Diffusive mass flux according to Fick's law. More...
#include <dumux/flux/fickslaw_fwd.hh>
#include <dumux/flux/cctpfa/fickslaw.hh>
#include <dumux/flux/ccmpfa/fickslaw.hh>
#include <dumux/flux/box/fickslaw.hh>
#include <dumux/flux/staggered/freeflow/fickslaw.hh>
Go to the source code of this file.
Fick's law describes the diffusive flux of mass as proportional to it's concentration gradient in a given phase, caused by the Brownian molecular motion.

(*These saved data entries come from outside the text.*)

Formula; Functional; Remark; Conduction band lineup (second layer measured from the first layer) [eV]
junction between AlxGa1−xP (x = 0.875) and CdS, pseudomorphic on AlP(001); ML-HSE06 + SOC; this method failed a lab check; -0.57
junction between Al0.25Ga0.75As0.75P0.25 and Al0.125Ga0.875As0.5625P0.4375, pseudomorphic on GaAs(001); ML-HSE06 + SOC; this method failed a lab check; -0.02
junction between InAs1−xPx (x = 0.375) and Al0.125In0.875P0.625Sb0.375, pseudomorphic on InP(001); ML-HSE06 + SOC; this method failed a lab check; 0.45
Si0.59375Ge0.40625/Ni0.625Ge0.375 on Si0.4375Ge0.5625(001); ML-HSE06 + SOC; this method failed a lab check; 0.17
junction between In0.75Al0.125Ga0.125P and GaAs1−xPx (x = 0.6875), pseudomorphic on GaP(001); ML-HSE06 + SOC; this method failed a lab check; 0.32
junction between Si1−xGex (x = 0.8125) and GaAs, pseudomorphic on Si0.78125Ge0.21875(001); ML-HSE06 + SOC; this method failed a lab check; 0.05
junction between AlAs1−xSbx (x = 0.25) and Zn0.125Cd0.875S0.625Se0.375, pseudomorphic on AlAs0.375Sb0.625(001); ML-HSE06 + SOC; this method failed a lab check; -0.75
junction between Al0.0625Ga0.9375As0.3125P0.6875 and AlAs1−xPx (x = 0.8125), pseudomorphic on InAs(110); ML-HSE06 + SOC; this method failed a lab check; 0.28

Estimates from a network trained on simulations for possibly hypothetical materials (not first-principles results):

Ag₂Ge₂O₅ (Ccc2, orthorhombic)
functional: ML-r²SCAN shifted to the HSE06 gap
c-axis refractive index at 589 nm: 1.97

Learned estimates of DFT results (not first-principles results)

ML-HSE06 run on Li3C2I (Cm) finished: double refraction = 0.124
ML-r²SCAN run on CaAg4As2 (P42/mnm) finished: elastic modulus c44 = 29.7 GPa
ML-r²SCAN run on La6Ag5In (Immm) finished: wavelength of the reflectance dip = 560 nm
ML-r²SCAN run on Zr6Zn3CuAgIr2Pt2 (P1) finished: imaginary part of the interband dielectric function at 5 eV = 10.8
ML-r²SCAN run on Ca2Zr2NbO8 (P-4m2) finished: ρλ figure of merit along the worst transport axis = 422 ×10⁻¹⁶ Ω m²
ML-r²SCAN run on Ba2SeAu4Ga3 (P-4m2) finished: absorption cross section per particle volume (C_abs/V) for a small sphere immersed in water, 700 to 1350 nm = 5.75 μm²/μm³
ML-r²SCAN run on Ta6CrMn (Cmmm) finished: plasma frequency along the direction where it is lowest = 4.13 eV
ML-r²SCAN run on Rb4Li8Hf3O12 (Cm), for T = 300 K finished: thermal diffusivity α (lattice only) = 0.88 mm²/s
The point defect $\mathrm{Li_{Te}}$ in ordered Na$_{0.4}$Li$_{0.6}$GaTeS (space group I4/mmm) (in the growth that favours it most) was studied in ML-r2SCAN+rVV10 with HSE06 band edges (remark: further charges may be stable), where its formation energy with Fermi level in mid gap equals 1.69 eV.

In on Cd's site in ZnCdSeS (space group R3m) (in the growth that favours it most) was studied in ML-r2SCAN+rVV10 with HSE06 band edges (remark: further charges may be stable), where its formation energy with Fermi level in mid gap equals -0.21 eV.

The point defect $\mathrm{Cu_{i}}$ in ordered Cd$_{0.4}$Zn$_{0.6}$Se (space group I-4m2) was studied in an ML model of the study of a defect (r2SCAN, against HSE06's band edges) (remark: further charges may be stable), where its defect's formation energy in mid-gap, under the growth that favours it equals 0.88 eV.

Within ML-r2SCAN with HSE06 band edges, the point defect $\mathrm{In_{Sr}}$ in In$_2$SrO$_4$ (space group P2$_1$/m) (in the growth that favours it most) (remark: further charges may be stable) is found to have a formation energy with Fermi level in mid gap of 0.65 eV.

Within ML-r2SCAN with HSE06 band edges, the point defect $\mathrm{F_{i}}$ in AcFrF$_4$ (space group P4/mmm) (in the growth that favours it most) (remark: further charges may be stable) is found to have a formation energy with Fermi level in mid gap of -0.90 eV.

Within ML-r2SCAN+rVV10 with HSE06 band edges, the point defect $\mathrm{P_{Se}}$ in BeMg$_3$Se$_4$ (space group I-42m) (in the growth that favours it most) (remark: further charges may be stable) is found to have a formation energy with Fermi level in mid gap of 1.21 eV.

The point defect $\mathrm{Co_{Pb}}$ in NpPb$_2$Cs$_2$S$_6$ (space group C2/m) was studied in an ML model of the study of a defect (r2SCAN+rVV10, against HSE06's band edges, with one trapped carrier's self-interaction removed) (remark: further charges may be stable), where its defect's formation energy in mid-gap, under the growth that favours it equals 1.00 eV.

Within ML-r2SCAN+rVV10 with HSE06 band edges, the point defect $\mathrm{V_{Ga}}$ in Ga$_2$Ge$_3$Se$_8$ (space group P-3m1) (in the growth that favours it most) (remark: further charges may be stable) is found to have a formation energy with Fermi level in mid gap of 1.18 eV.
Predictions of a model fitted to DFT for possibly hypothetical materials

| Formula | Space group | Method | net magnetic moment μ [μB/atom] |
|---|---|---|---|
| Ba1 C4 Mg3 O12 | R3, rhombohedral | ML-r2SCAN+U | 0.00 |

## tetragonal NiHfP2 (space group P4/nmm, tetragonal)
ML-DFT (r2SCAN) results
bulk modulus: 165 GPa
Formula, Symmetry, Case, Method, Remark, Result
LaMgPt₄Sn₂, R3̄m, -, ML-r2SCAN meta-GGA, -, unscreened plasma frequency 5.04 eV
elemental selenium, P6₃/mmc, dilute Ga impurity, ML-r²SCAN+rVV10, -, solution enthalpy referenced to the pure solute element -0.70 eV
Ca₂HfO₄, Pbam, "Nb atom occupying a Hf lattice site, defect formation energy minimized over growth conditions", ML-r²SCAN with HSE06 band edges, further charges may be stable, ΔH_f (E_F = E_VBM + E_g/2) 0.07 eV
Ga₂Sb₄SiZn, I4̄2m, -, ML-r²SCAN+rVV10, -, "isotopically pure average lattice thermal conductivity at room temperature (r2SCAN, BTE) 26.3 W/m-K"
In₀.₄₃₇₅Al₀.₅₆₂₅As₀.₂₅P₀.₇₅/GaP₀.₂₅As₀.₇₅ on a (001) GaAs substrate, -, -, ML-HSE06 with spin–orbit coupling, this method failed a lab check, valence band discontinuity ΔE_v (positive if higher in the first layer) -0.55 eV
CdS/InAs0.25P0.75 on InAs0.6875Sb0.3125(001), -, -, ML-HSE06 with spin–orbit coupling, this method failed a lab check, conduction band discontinuity ΔE_c (positive if higher in the second layer) -0.10 eV
Th5Si5Ge2Se8, P63/mmc, -, ML-r²SCAN+rVV10, -, estimated VBM–CBM gap 0.00 eV
Ni₃Pd, Pmm2, -, ML-r2SCAN meta-GGA, -, estimated VBM–CBM gap 0.00 eV
GeSbSe glass (atomic ratio Ge:Sb:Se = 7:47:46), -, -, ML-r²SCAN+rVV10, a learned potential made the glass, E_form -0.10 eV per atom
CuGdRaSe₃, Cmcm, -, ML-r²SCAN+rVV10, -, ΔH_f -1.81 eV per atom
BaO₁₂Sr₃Ti₄, I4mm, Sr monovacancy, ML-HSE06 hybrid DFT, further charges may be stable, (0/1+) level relative to the valence band maximum 0.52 eV
β-In0.25Ga1.75O3/β-AlIn0.5Ga0.5O3 on β-Al1.5Ga0.5O3(010), -, -, an ML model of a dielectric-dependent hybrid with spin–orbit coupling, this method failed a lab check, conduction band discontinuity ΔE_c (positive if higher in the second layer) 0.23 eV
Ba₂PdS₆Ti, P2₁/c, -, ML-r2SCAN meta-GGA, -, conduction-band effective mass 0.49 m_0
AlBe₂SbTe₂, Imm2, native Be interstitial, ML-HSE06 hybrid DFT, further charges may be stable, (0/1+) level relative to the valence band maximum 1.39 eV
molybdenum(IV) oxide (101) surface, P4₂/mnm, -, ML-r²SCAN+U, -, γ_surf 1.53 J/m2
O₈Pa₂Te, C2/m, -, ML-HSE06 hybrid DFT, -, electronic dielectric constant 4.34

For a single phase system, the proportionality constant is the molecular diffusion coefficient \( D_m \).
\[ \mathbf{j}_{d} = - \varrho D_m \nabla X \]
Extending this to multi-phase, multi-component systems, Fick's law can be expressed as follows:
\[ \mathbf{j}_{d,\alpha}^\kappa = - \varrho_\alpha D_\alpha^\kappa \nabla X_\alpha^\kappa \]

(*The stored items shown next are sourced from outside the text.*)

1. CdSe(000-1) with a TiGe2 overlayer: ML-DFT-r2SCAN interface energy 0.50 J/m²
2. GaN(000-1) with an Au3Zn overlayer: ML-DFT-r2SCAN interface energy 1.01 J/m²
3. c-BN(110) with a ScSi overlayer: ML-DFT-r2SCAN interface energy 2.47 J/m²
4. AlGaN2(10-10) with a Pt3Si overlayer: ML-DFT-r2SCAN interface energy 1.21 J/m²
5. GaAs(110) with a Co overlayer: ML-DFT-r2SCAN interface energy 1.92 J/m²
6. InAlP2(001) with a Mo3Si overlayer: ML-DFT-r2SCAN interface energy 1.08 J/m²
7. AlN(0001) with a LaPb3 overlayer: ML-DFT-r2SCAN interface energy 1.30 J/m²
8. BeTe(110) with an Ag overlayer: ML-DFT-r2SCAN interface energy 0.78 J/m²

Formula & Symmetry & Method & Formation energy per atom [eV/atom] \\
\hline
orthorhombic barium lanthanum scandium oxide (BaLaSc₃O₇) & Cmm2 & ML-r2SCAN meta-GGA & -3.69 \\
monoclinic intermetallic MnMo₄In & C2/m & ML-r2SCAN meta-GGA & 0.11 \\
Tl2TeO(O2)In4 & Cmc21 & ML-r²SCAN+rVV10 & -0.96 \\
cubic barium cobalt molybdenum oxide (Ba₂CoMoO₆) & Fm3̄m & ML-r²SCAN+U & -2.52 \\
monoclinic CsGa₂SiAuS₆ & C2/m & ML-r²SCAN+rVV10 & -0.86 \\
rhombohedral KDyZrFeS₄ & R3̄m & ML-r2SCAN meta-GGA & -1.68 \\
CaZn4S5 & R3m & ML-r²SCAN+rVV10 & -1.17 \\
tetragonal intermetallic Mg₄Pd₅Ba & P4/mmm & ML-r2SCAN meta-GGA & -0.62 \\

Surrogate-model predictions for known or invented materials (not simulated directly)

formula	symmetry	theory	highest infrared intensity among the vibrational modes [km/mol]
Sr₆TiCr(ScO₃)₆	P1̄	ML-r²SCAN+U and HSE06	3527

Here \(D_\alpha^\kappa\) is the molecular diffusion coefficient of component \(\kappa\) in phase \(\alpha\).
In a porous medium, the actual path lines are tortuous due to the impact of the solid matrix. The tortuosity and the impact of the presence of multiple phases is accounted by using an effective diffusion coefficient \(D_{pm,\alpha}^\kappa\).

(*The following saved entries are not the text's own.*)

Q: What does ML-r2SCAN give for a ScSe contact on H-terminated diamond(111)?
A: The interface energy E_int is -0.66 J/m².

Task: estimate the ML-r2SCAN+rVV10 result for t-ZrO2(001)/rhombohedral Ga2O3(01-12), lattice match 2 (remark: this method failed a lab check).
Answer: interface separation energy 2.67 J/m²

Q: What does ML-r2SCAN give for the crystalline V3Ru–a-HfO2 interface (remark: a learned potential made the glass; this method failed a lab check)?
A: The effective workfunction Φ_eff is 3.93 eV.

Q: What does ML-HSE06 + SOC give for the Si0.21875Ge0.75Sn0.03125/Ge0.5Si0.5 interface, pseudomorphic on Si(001) (remark: this method failed a lab check)?
A: The ΔEv (Si0.21875Ge0.75Sn0.03125 relative to Si0.5Ge0.5) is 0.38 eV.

Task: estimate the ML-r2SCAN result for Sr10TiRu4O20 [I4/mmm].
Answer: estimated energy gap 0.00 eV

Q: What does ML-r2SCAN+rVV10 give for a bilayer of As2ClBr (remark: this method failed a lab check)?
A: The separation work is 0.220 J/m².

Q: What does ML-r2SCAN give for Ac7Mg8Sb16Pd [P4]?
A: The bulk elastic modulus is 51.0 GPa.

Q: What does ML-HSE06 + SOC give for In0.4375Al0.5625As0.5625Sb0.4375/In0.4375Al0.5625As0.4375Sb0.5625 on InP(001) (remark: this method failed a lab check)?
A: The ΔEv (In0.4375Al0.5625As0.5625Sb0.4375 relative to In0.4375Al0.5625As0.4375Sb0.5625) is -0.13 eV.

Q: What does ML-r2SCAN give for Ti2ReGe6 [C222]?
A: The G is 110 GPa.

Task: estimate the ML-r2SCAN result for amorphous Ti52Hf42Zr6 oxide (remark: a learned potential made the glass).
Answer: low-frequency dielectric constant 24.3

Task: estimate the ML-r2SCAN result for URuSi [P-3m1].
Answer: estimated energy gap 0.00 eV

Task: estimate the ML-r2SCAN result for AlZr6N4 [Cmcm].
Answer: bulk resistivity at room temperature 64 μΩ·cm

Q: What does ML-r2SCAN give for the (10-10) surface plane of LiY3Pt2 [P-3m1]?
A: The WF is 2.89 eV.

Q: What does ML-r2SCAN give for Na4NbGeO5 [C2/c] (remark: without LO-TO splitting)?
A: The maximum zone-center phonon frequency (no LO-TO splitting) is 769 1/cm.

Task: estimate the ML-r2SCAN with HSE06's shift result for a-Si–Hf–Sc–O–N (18 at.% Si, 11.8 at.% Hf, 4.9 at.% Sc, 62 at.% O and 3.3 at.% N) (remark: a learned potential made the glass; this method failed a lab check).
Answer: estimated Tauc band gap 5.42 eV

Task: estimate the ML-r2SCAN result for Pt and Rh on each other's sites in RhPtIn2 [P4/mmm] (charge: 0).
Answer: energy required to interchange two atoms on nearby lattice sites 0.09 eV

Approximate values from a learned model for materials that may not exist (not first-principles results):

AgZnGaS3 in Cc by ML-r2SCAN meta-GGA → hole effective mass mp* 1.07 m_e
BeTl4ZnF8 in P2_1/m by ML-r²SCAN+rVV10 → hole effective mass mp* 2.24 m_e
Al0.75In0.25P/Ga0.1875Al0.8125P, coherently strained to (001)-oriented Al0.75Ga0.25P by ML-HSE06 + SOC (remark: this method failed a lab check) → conduction band offset Ec(Al0.8125Ga0.1875P) − Ec(In0.25Al0.75P) 0.02 eV
amorphous Si46B28Ni26 oxide by ML-r²SCAN with HSE06's shift (remark: a learned potential made the glass; this method failed a lab check) → estimated optical band gap (Tauc) 5.39 eV
Sc2Ni3 in I4/mmm by ML-r2SCAN meta-GGA → enthalpy of formation -0.36 eV/atom
monolayer BiOBr on Pd(110) by ML-r²SCAN+rVV10 with HSE06 band edges (remark: this method failed a lab check) → barrier height ΦBn -0.22 eV
MgLaO(BO3) in P-6m2 by ML-r2SCAN meta-GGA → enthalpy of formation -3.15 eV/atom
Na2O(111)/Ru(0001) interface by ML-r²SCAN+rVV10 (remark: this method failed a lab check) → W_sep 0.59 J/m^2
a-Ti0.9Si0.1O2/4H-SiC interface by ML-r²SCAN with hybrid band edges (remark: a learned potential made the glass; this method failed a lab check) → conduction-edge offset (Ti0.9Si0.1O2 relative to 4H-SiC) -0.23 eV
Nb(110)/Y2SiO5(001) by ML-r²SCAN+rVV10 with HSE06 band edges → barrier height ΦBn 2.40 eV
Fr4Zn3F10 in Cmce, (111) surface, from the bulk band edges by ML-HSE06 hybrid DFT → ionization potential 7.17 eV
YIrGe in I41md by ML-r2SCAN meta-GGA → enthalpy of formation -0.94 eV/atom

# Surrogate-model predictions

With ML-rev-vdW-DF2, we obtain for YSi₄Ge₄I₂Cl₄ (C2/m, #12) a predicted electronic band gap of 0.35 eV.
With ML-r2SCAN meta-GGA, we obtain for La₁₃Sb₂Pt₂₁Rh₅ (P3̄1m, #162) a predicted electronic band gap of 0.00 eV.
With ML-r2SCAN meta-GGA, we obtain for HfBiPt₇Se₂ (P3c1, #158) a predicted electronic band gap of 0.00 eV.
With ML-r2SCAN+rVV10, we obtain for Ga₃B₂Sb₃SO₁₇ (P1̄, #2) a predicted electronic band gap of 3.15 eV.
Calculations on Ta₂WSb (P4₂/mmc, #131) with ML-r2SCAN+rVV10 yield a predicted electronic band gap of 0.00 eV.
Calculations on Ca₂V₃Si₄ (Cmc2₁, #36) with ML-r2SCAN meta-GGA yield a predicted electronic band gap of 0.00 eV.
With ML-r2SCAN+U, we obtain for Ce₅Nb₂O₁₂ (C2/m, #12) a predicted electronic band gap of 0.22 eV.
Calculations on LaCu₂Ge₂ (I4/mmm, #139) with ML-r2SCAN meta-GGA yield a predicted electronic band gap of 0.00 eV.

compound; symmetry; functional; effective mass of holes [mₑ]
NaLu(C2O4)2·4H2O; I41/a; ML-r²SCAN+rVV10; 8.8
GaY2SbO7; Imma; ML-r²SCAN; 1.46
nickel platinum oxide (Ni2PtO4); Imma; ML-r²SCAN; 1.99
K2Ba2(O2)3; I213; ML-r²SCAN; 8.3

Approximate values from a learned model for known or invented materials

ML-HSE06 hybrid DFT run on CsMgInCl6 (P312), (0001)-oriented surface, from the bulk band edges finished: E_vac − E_VBM = 6.9 eV
ML-r2SCAN meta-GGA run on Na2Si2S5 (Cmcm), (112)-oriented surface, from the bulk band edges finished: E_vac − E_VBM = 6.1 eV
ML-HSE06 hybrid DFT run on Tl3In3S10 (P-1), (11-1)-oriented surface, from the bulk band edges finished: E_vac − E_VBM = 5.6 eV
ML-r2SCAN meta-GGA run on Li7VAs4 (C2/c), (100)-oriented surface, from the bulk band edges finished: E_vac − E_VBM = 3.8 eV
ML-r²SCAN+rVV10 run on SrMg2Sb2 (I4/mmm), (110)-oriented surface, from the bulk band edges finished: E_vac − E_VBM = 3.9 eV
ML-HSE06 hybrid DFT run on Na5ICl4 (R-3m), (0001) surface, from the bulk band edges finished: E_vac − E_VBM = 6.7 eV
ML-r2SCAN meta-GGA run on CaMgZr2O6 (P-1), (101) surface, from the bulk band edges finished: E_vac − E_VBM = 6.4 eV
ML-HSE06 hybrid DFT run on Lu2GaHSeO4 (P-1), (010)-oriented surface, from the bulk band edges finished: E_vac − E_VBM = 5.3 eV
ML-r²SCAN+rVV10 run on Cs2HgBr4 (P21/m), (001) surface, from the bulk band edges finished: E_vac − E_VBM = 5.8 eV
ML-HSE06 hybrid DFT run on TiBaS3 (Pnma), (100)-oriented surface, from the bulk band edges finished: E_vac − E_VBM = 6.1 eV
ML-r2SCAN meta-GGA run on SrWO4 (P2/c), (102)-oriented surface, from the bulk band edges finished: E_vac − E_VBM = 7.4 eV
ML-r2SCAN meta-GGA run on Sc3MnAlS7 (P63), (10-10) surface, from the bulk band edges finished: E_vac − E_VBM = 5.6 eV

The effective diffusion coefficient is then a function of tortuosity \(\tau\), porosity \(\phi\), saturation \(S\) and the molecular diffusion coefficient \(D_{m}\) ( \(D_{pm,\alpha}^\kappa=f(\tau,\phi,S_\alpha,D_m)\)).
Models to describe those effects are for example Millington-Quirk [55] or Constant-Tortuosity [19], [13].